General Construction of Quantum Error-Correcting Codes from Multiple Classical Codes

TL;DR

This paper introduces a general construction method for quantum error-correcting codes from multiple classical codes, unifying and extending existing models, and enabling the design of codes with improved parameters.

Contribution

It presents a universal recipe for constructing QECCs from D classical codes, encompassing known models and introducing new three-dimensional lattice code frameworks.

Findings

Recovers the hypergraph product construction for D=2.

Introduces four types of D=3 constructions, including new models.

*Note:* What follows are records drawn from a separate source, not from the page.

Computed values

| compound | symmetry | system | method | result |
|---|---|---|---|---|
| orthorhombic FeNi₂Ir | No. 59 | - | r2SCAN | ε2 at 3 eV excluding the intraband (Drude) term 19; ε2 at 5 eV excluding the intraband (Drude) term 6.3 |
| monoclinic C₇H₂Ag₂O₆ | No. 15 | - | r²SCAN+rVV10 | 46 component of the elastic stiffness tensor in Voigt notation -21.9 GPa |
| hexagonal Zr₅Sn₃C | No. 193 | - | r2SCAN | 11 component of the elastic stiffness tensor in Voigt notation 223 GPa; 12 component of the elastic stiffness tensor in Voigt notation 79.9 GPa; 13 component of the elastic stiffness tensor in Voigt notation 62.0 GPa; 33 component of the elastic stiffness tensor in Voigt notation 231 GPa; 44 component of the elastic stiffness tensor in Voigt notation 76.8 GPa |
| tetragonal Cs₂OsF₆ | No. 139 | - | r2SCAN | electric field gradient Vzz at Cs -0.74 ×10²¹ V/m²; EFG asymmetry (Cs) 0.00; magnitude of e²qQ/h at the Cs site 0.062 MHz; highest NQR transition frequency for Cs 0.013 MHz |
| tetragonal ZrTa₄Ir₅ | No. 123 | - | r2SCAN | plasma energy ħω_p 6.52 eV; rms band velocity at the Fermi level 5.81 ×10⁵ m/s; product of resistivity and mean free path 7.35 ×10⁻¹⁶ Ω m²; minimum plasma frequency 5.83 eV; ħω_p (max) 6.84 eV; ρλ product along the best axis 6.47 ×10⁻¹⁶ Ω m² |
| rhombohedral BaCa₆O(PO₄)₄ | No. 166 | - | r2SCAN | average Bader charge of Ba 1.71 e; average Bader charge of Ca 1.63 e; average Bader charge of P 3.87 e; average Bader charge of O -1.59 e |
| Na6AuF12 | P-1 | - | r2SCAN | energy separation between the spin-up and spin-down valence band maxima 0.04 eV; fully spin-polarised energy range at the bottom of the conduction band 0.02 eV |
| tetragonal Ni₄InSn₆ | No. 121 | - | r2SCAN | mean Bader basin volume V_Bader of Ni 14.1 Å^3; mean Bader basin volume V_Bader of In 22.6 Å^3; mean Bader basin volume V_Bader of Sn 22.6 Å^3 |
| tetragonal ZrCu₂Al₅ | No. 139 | - | r2SCAN | plasma energy ħω_p 5.15 eV; rms band velocity at the Fermi level 7.91 ×10⁵ m/s; product of resistivity and mean free path 16.2 ×10⁻¹⁶ Ω m²; minimum plasma frequency 3.42 eV; ħω_p (max) 5.82 eV; ρλ product along the best axis 13.0 ×10⁻¹⁶ Ω m² |
| Rb3Mo10O30 | C2/m | - | r²SCAN+U | mean Bader basin volume V_Bader of Rb 26.5 Å^3; mean Bader basin volume V_Bader of Mo 9.3 Å^3; mean Bader basin volume V_Bader of O 15.0 Å^3 |
| tetragonal Au₅SnGe | No. 123 | Sn-119 Mossbauer data | r2SCAN | tin isomer shift referenced to SnO₂ or CaSnO₃ 2.46 mm/s; QS(Sn) 0.43 mm/s; electric field gradient Vzz at Sn -5.14 ×10²¹ V/m²; EFG asymmetry (Sn) 0.00 |
| orthorhombic Nb₅Ge | No. 65 | - | r2SCAN | Nb 4d contribution to N(EF) in states per eV per Nb atom 0.68; Ge 4s contribution to N(EF) in states per eV per Ge atom 0.026; Ge 4p contribution to N(EF) in states per eV per Ge atom 0.29 |
| monoclinic SrCoNpO₅ | No. 15 | - | HSE06 | calculated band gap Eg 2.50 eV |
| tetragonal Zr₂MnB₂ | No. 127 | - | r2SCAN | Zr 4d contribution to N(EF) in states per eV per Zr atom 0.81; Mn 3d contribution to N(EF) in states per eV per Mn atom 1.29; B 2p contribution to N(EF) in states per eV per B atom 0.19 |
| C8H20N2NiO6 | P21/c | - | r²SCAN+rVV10 | number of electrons in occupied 2p states per N atom 4.1; N 2p-band center vs. VBM (occupied states) -5.88 eV; number of electrons in occupied 1s states per H atom 0.6; H 1s-band center vs. VBM (occupied states) -6.36 eV; number of electrons in occupied 3d states per Ni atom 8.3; Ni 3d-band center vs. VBM (occupied states) -1.62 eV |
| orthorhombic YZr₂F₁₁ | No. 72 | - | r2SCAN | valence-band separation Ev1 − Ev2 0.00 eV |
| rhombohedral Zr₃Cr₂Mn₇ | No. 166 | - | r2SCAN | DOS at the Fermi level 0.73 per eV per atom |
| monoclinic Rb₂ScPuSe₄ | No. 10 | - | r²SCAN+rVV10 | NV (300 K) 1e+19 per cm³; splitting between the top valence band and the next same-spin band 0.29 eV; splitting between the highest spin-up and highest spin-down valence states 1.24 eV |
| Ba2SrGe2 | Immm | - | r2SCAN | optical reflectivity R at 450 nm 44 %; optical reflectivity R at 550 nm 49 %; optical reflectivity R at 633 nm 47 %; optical reflectivity R at 650 nm 47 % |
| monoclinic K₃Ce₂NpN₆ | No. 12 | - | HSE06 | calculated lowest direct bandgap 2.41 eV; calculated E_gap with SO coupling 2.21 eV; calculated lowest direct bandgap including spin-orbit interaction 2.23 eV |
| triclinic C₃₆H₃₄N₂NiO₆ | No. 2 | - | r²SCAN+rVV10 | volume per atom 9.4 Å³/atom |
| monoclinic KTl₃U₂S₆ | No. 12 | - | r²SCAN+rVV10 | electric field gradient Vzz at K 2.70 ×10²¹ V/m²; EFG asymmetry (K) 0.56; magnitude of e²qQ/h at the K site 3.93 MHz; highest NQR transition frequency for K 2.07 MHz |
| monoclinic Ba₂SrTcO₆ | No. 14 | - | r2SCAN | total magnetic moment per atom 0.10 μB/atom |
| Zr3Ru4Sn | R-3m | - | r2SCAN | average Bader charge of Zr 1.62 e; average Bader charge of Ru -1.26 e; average Bader charge of Sn 0.21 e |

Achieves codes with a trade-off between distance and dimension.

Abstract

The hypergraph product (HGP) construction of quantum error-correcting codes (QECC) offers a general and explicit method for building a QECC from two classical codes, thereby paving the way for the discovery of good quantum low-density parity-check codes. In this letter, we propose a general and explicit construction recipe for QECCs from a total of D classical codes for arbitrary D. Following this recipe guarantees the obtainment of a QECC within the stabilizer formalism and nearly exhausts all possible constructions. As examples, we demonstrate that our construction recovers the HGP construction when D = 2 and leads to four distinct types of constructions for D = 3, including a previously studied case as one of them. When the input classical codes are repetition codes, our D = 3 constructions unify various three-dimensional lattice models into a single framework, encompassing the three-dimensional toric code model, a fracton model, and two other intriguing models not previously investigated. Among these, two types of constructions exhibit a trade-off between code distance and code dimension for a fixed number of qubits by adjusting the lengths of the different classical codes, and the optimal choice can simultaneously achieve relatively large values for both code distance and code dimension. Our general construction protocol provides another perspective for enriching the structure of QECCs and enables the exploration of richer possibilities for good codes.